Booker T. Washington signed it — and the rest is mystery

“On a warm January day in 1903, the most famous and influential black leader in America came to San Diego.

“Booker T. Washington created such a stir that roughly 15 percent of the city’s population showed up to hear him speak on ‘The Negro Problem.’

“Washington’s visit is a little-known episode in the city’s halting march forward on civil rights, and now it has a fascinating footnote, a bit of cross-country serendipity involving an autographed first-edition book, a library sale and a retired law enforcement administrator with a keen eye for what things are and where they belong.

“The book is ‘Character Building,’ a 1902 collection of speeches by Washington. He signed it and gave it to his host in San Diego, George Marston, the city’s most prominent merchant, who in turn cherished it enough to put one of his personal bookplates on the inside of the front cover.

“And then, somehow, it wound up in North Carolina 112 years later….”

— From “Book bought in North Carolina comes home to San Diego” by John Wilkens in the San Diego Union-Tribune (Sept. 5)
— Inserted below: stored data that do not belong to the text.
Calculated properties

Formula  Space group  System  Method  Remark  Volume [Å³/atom]  experiment
Pb1 S2 Sn1  Pmm2  -  CHGNet 0.3.0 (machine-learned potential)  doubtful  26.1  -
GeS  F-43m  at 2 GPa  r2SCAN  -  26.5  GeS (Pnma) at ambient pressure: volume = 20.48 Å³/atom (diffraction)
Ag1 Cs2 F6 Y1  Fm-3m  +3% biaxial strain in the (110) plane  WC  -  19.7  -
Ca2 F6 K1 Rb1  Fm-3m  +1% uniaxial strain along [001]  r2SCAN  -  17.7  -
AlN  F-43m  -  r2SCAN  -  10.4  AlN (P63mc): volume = 10.43 Å³/atom (diffraction)
ReO3-type WO3  -  +1.6% biaxial strain in the (111) plane  PBE  -  14.3  unstrained WO3 (P21/c): volume = 13.22 Å³/atom (diffraction)
Al2 Cl2 Cu2 P1 Sb1  C2  -1.6% biaxial strain in the (100) plane  PET-OMat-S (machine-learned potential)  -  25.5  -
Cu3BrI2  Cm  Cm order  GFN1-xTB (tight binding)  -  28.0  -
Pb1 Se1 Sn1 Te1  P4/mmm  +1% uniaxial strain along [110]  PET-MAD-S 1.6 (machine-learned potential)  -  31.7  -
Ni3 P1  P6_3/mmc  -  SevenNet-l3i5 (machine-learned potential)  -  10.5  Ni3 P1 (I-4): volume = 10.98 Å³/atom (diffraction)
CaZn2Sb2  P-3m1  -  PBE  -  26.4  volume = 25.50 Å³/atom (diffraction)
Fe2 Ni2 Pd1 Pt3  Pmm2  -1.6% uniaxial strain along [001]  PBEsol  -  13.1  -
C3 N5 Nb8  Pmmm  +0.5% biaxial strain in the (001) plane  PET-MAD-S 1.6 (machine-learned potential)  -  11.1  -
trigonal Te  P3_221  -  PBEsol  -  32.0  volume = 33.99 Å³/atom (diffraction)
ordered Ga0.2Al0.8P  I-4m2  +0.5% biaxial strain in the (001) plane  PBE  -  21.0  -
Ni12 Pb1 Sn3  P4/mmm  -  PBE  -  13.1  -
MgZn3O4  P3m1  -2.4% biaxial strain in the (11-20) plane  optB88-vdW  -  11.9  -
cubic BaRuO3  -  +1% uniaxial strain along [111]  PBEsol  -  12.6  unstrained BaRuO3 (R-3m): volume = 13.78 Å³/atom (diffraction)
rock-salt InN  Fm-3m  -  optB88-vdW  -  13.3  InN (P63mc): volume = 15.39 Å³/atom (diffraction)
Co1 Fe1  P-6m2  -  PET-OMat-S (machine-learned potential)  not the ground state  10.0  Co1 Fe1 (Pm-3m): volume = 11.66 Å³/atom (diffraction)
Al2 La1 O6 Y1  I-42m  -3% uniaxial strain along [001]  PBEsol  -  10.3  -
Al6 Ta1 Ti1  Cmmm  -  PBEsol  -  15.6  -
rocksalt HfN  Fm-3m  -  PBE  -  11.6  volume = 11.53 Å³/atom (diffraction)
Hf2 O8 Pb1 Si1  P2  -  CHGNet 0.3.0 (machine-learned potential)  -  11.6  -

Computed values

r2SCAN+U run on SnVO(PO4) in P-1 finished: average volume per atom = 12.7 A^3/atom
DFT (r2SCAN) run on Ag2CdSnTe3S in Cm finished: average volume per atom = 31.3 A^3/atom
r2SCAN+rVV10 run on CdZnSeS in R3m finished: average volume per atom = 23.7 A^3/atom
DFT (r2SCAN) run on Zn3(BO3)2 in C2/c finished: average volume per atom = 11.1 A^3/atom; vs lab value: volume 11.16 Å³/atom (diffraction)
r2SCAN+rVV10 run on NaNbS6 in Cc finished: average volume per atom = 20.9 A^3/atom
DFT (r2SCAN) run on W7Cr in Im-3m finished: average volume per atom = 15.4 A^3/atom
DFT (r2SCAN) run on Ti4GaC2 in Cmcm finished: average volume per atom = 13.0 A^3/atom
DFT (r2SCAN) run on NbV2O6 in P1 finished: average volume per atom = 11.4 A^3/atom
DFT (r2SCAN) run on CrTi2O5 in C2/c finished: average volume per atom = 10.4 A^3/atom; vs lab value: volume 10.37 Å³/atom (diffraction)
r2SCAN+rVV10 run on Ti2PSe2 in R-3m finished: average volume per atom = 19.1 A^3/atom
hybrid DFT (HSE06) run on Sr2WO5 in P1 finished: average volume per atom = 16.6 A^3/atom
DFT-PBEsol run on Ti6AuIn in Pm-3 finished: average volume per atom = 16.6 A^3/atom
r2SCAN+rVV10 run on half-Heusler YNiBi finished: average volume per atom = 22.1 A^3/atom
DFT (r2SCAN) run on C15b Laves phase CaMgNi4 finished: average volume per atom = 14.0 A^3/atom
DFT (r2SCAN) run on Cs2V5O13 in I4mm finished: average volume per atom = 17.9 A^3/atom
DFT (r2SCAN) run on YRhGe in Pnma finished: average volume per atom = 18.7 A^3/atom
DFT (r2SCAN) run on CaGd4O7 in P-1 finished: average volume per atom = 14.9 A^3/atom
hybrid DFT (HSE06) run on ZnMn2Ti3(PO4)6 in R3 finished: average volume per atom = 12.3 A^3/atom
DFT (r2SCAN) run on CeCr2Si2C in P4/mmm, spin-restricted finished: average volume per atom = 13.8 A^3/atom; vs lab value: CeCr2Si2C (P4/mmm): volume 14.20 Å³/atom (diffraction)
DFT (r2SCAN) run on Ag3Au5 in Cmmm finished: average volume per atom = 17.4 A^3/atom
DFT (r2SCAN) run on Ag2GaBS4 in I-4 finished: average volume per atom = 18.8 A^3/atom
DFT (r2SCAN) run on Os3Rh in P-6m2 finished: average volume per atom = 14.0 A^3/atom
DFT (r2SCAN) run on LiTaO2 in P63/mmc finished: average volume per atom = 9.5 A^3/atom
DFT (r2SCAN) run on MnGa3 in P42/mnm finished: average volume per atom = 16.6 A^3/atom
DFT (r2SCAN) run on GaHf3N2 in P63/mmc finished: average volume per atom = 14.2 A^3/atom
DFT (r2SCAN) run on NiCuAl in Cmcm finished: average volume per atom = 11.7 A^3/atom
DFT (r2SCAN) run on Al2TeS2 in Cc finished: average volume per atom = 25.2 A^3/atom
DFT (r2SCAN) run on Rb3ZnH5 in I4/mcm finished: average volume per atom = 19.8 A^3/atom
r2SCAN+U run on beta-Sr2CrO4 in Pna21 finished: average volume per atom = 14.7 A^3/atom; vs lab value: volume 14.80 Å³/atom (diffraction)
DFT (r2SCAN) run on CaSc2O in R-3m finished: average volume per atom = 20.2 A^3/atom
DFT (r2SCAN) run on ilmenite-type CuVO3 in R-3 finished: average volume per atom = 9.9 A^3/atom
DFT (r2SCAN) run on V4GaC3 in P63/mmc finished: average volume per atom = 10.3 A^3/atom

Task: estimate the PBEsol (partly with r2SCAN force constants) + T-matrix and Boltzmann transport result for Sn on Ga's site in alpha-Ga2O3 (R-3c) (charge +1, no free-carrier scattering, averaged over directions) (remark: the same calculation in r2SCAN missed its lab check on dopants that give free carriers; the defect's scattering is probably a little low).
Answer: lattice thermal conductivity at 300 K (1e17 defects/cm³) 15.3 W/(m K), lattice thermal conductivity at 300 K (1e18 defects/cm³) 15.2 W/(m K), lattice thermal conductivity at 300 K (1e19 defects/cm³) 15.2 W/(m K), lattice thermal conductivity at 300 K (1e20 defects/cm³) 14.7 W/(m K) and lattice thermal conductivity at 300 K (1e21 defects/cm³) 11.7 W/(m K)

Q: What does r2SCAN + T-matrix and Boltzmann transport give for Fe at the B position in c-boron nitride (+1 charge state, 1 × 10²⁰ defects per cm³, excluding phonon scattering by free carriers) (remark: this method missed its lab check on dopants that give free carriers)?
A: The lattice thermal conductivity at 300 K (with only the defect's mass change) is 379 W/(m K).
With r2SCAN, we obtain for monoclinic CrScO2 (#13) a formation energy of -2.73 eV per atom.
Calculations on orthorhombic PtAg3SbTe4 (#61) with r2SCAN+rVV10 yield a net magnetic moment of 0.00 μB per atom.
With r2SCAN, we obtain for Li2Sc3Cr3O6(CO3)4 (P-1) a volume of 10.3 Å³ per atom.
Calculations on cubic Mn3O4H2 (#199) with r2SCAN+U, by a search for non-collinear orders yield a net moment with spins free to turn of 0.00 μB per formula unit.
With r2SCAN+U, we obtain for rhombohedral AlCoO3 (#161) a net magnetic moment of 0.00 μB per atom.
Calculations on hexagonal IrScBiO6 (#188) with r2SCAN+rVV10 (remark: the magnetic order is undecided) yield a net magnetic moment of 0.00 μB per atom.
With r2SCAN, we obtain for tetragonal Ga2Pt (#85) a bulk modulus of 122 GPa.
With r2SCAN, we obtain for the (101) surface of RbK2LiGe3Si (Pnma) (remark: may be polar) a surface energy of 0.33 J/m².
With r2SCAN+rVV10, we obtain for monoclinic ZrAs2O5 (#12) a density of 5.39 g/cm³, an energy above competing phases of 103 meV/atom and a cohesive energy of 5.43 eV/atom.
With a learned potential, in random cells that it relaxed and DFT didn't, we obtain for tetragonal PtPdMg2 (#139) (pair: Pd Pt) an ordering energy by a learned potential, in cells that it relaxed and DFT didn't of 11 meV per atom.
With r2SCAN, we obtain for Sr2RhO5 (P212121) a net magnetic moment of 0.00 μB per atom.
Calculations on CaPd5C3 (P-3) with r2SCAN (remark: the magnetic order is undecided) yield a largest atomic moment of 0.23 μB, a magnetisation of 0.03 T, a size of the spin polarisation at Fermi level of 25 % and a lead of parallel spins over the best other order of 0.0 meV per magnetic atom.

It was High Point Public Library volunteer Bill Phillips who spotted the book, paid $2 for it and donated it to the San Diego History Center. But Phillips has not a clue to its puzzling past: “I hope some unsuspecting person will come forward and say, ‘Oh, that was in a batch of books I left there.’ “

Might any Miscellany readers know (or want to speculate) how “Character Building” made its way from San Diego to High Point?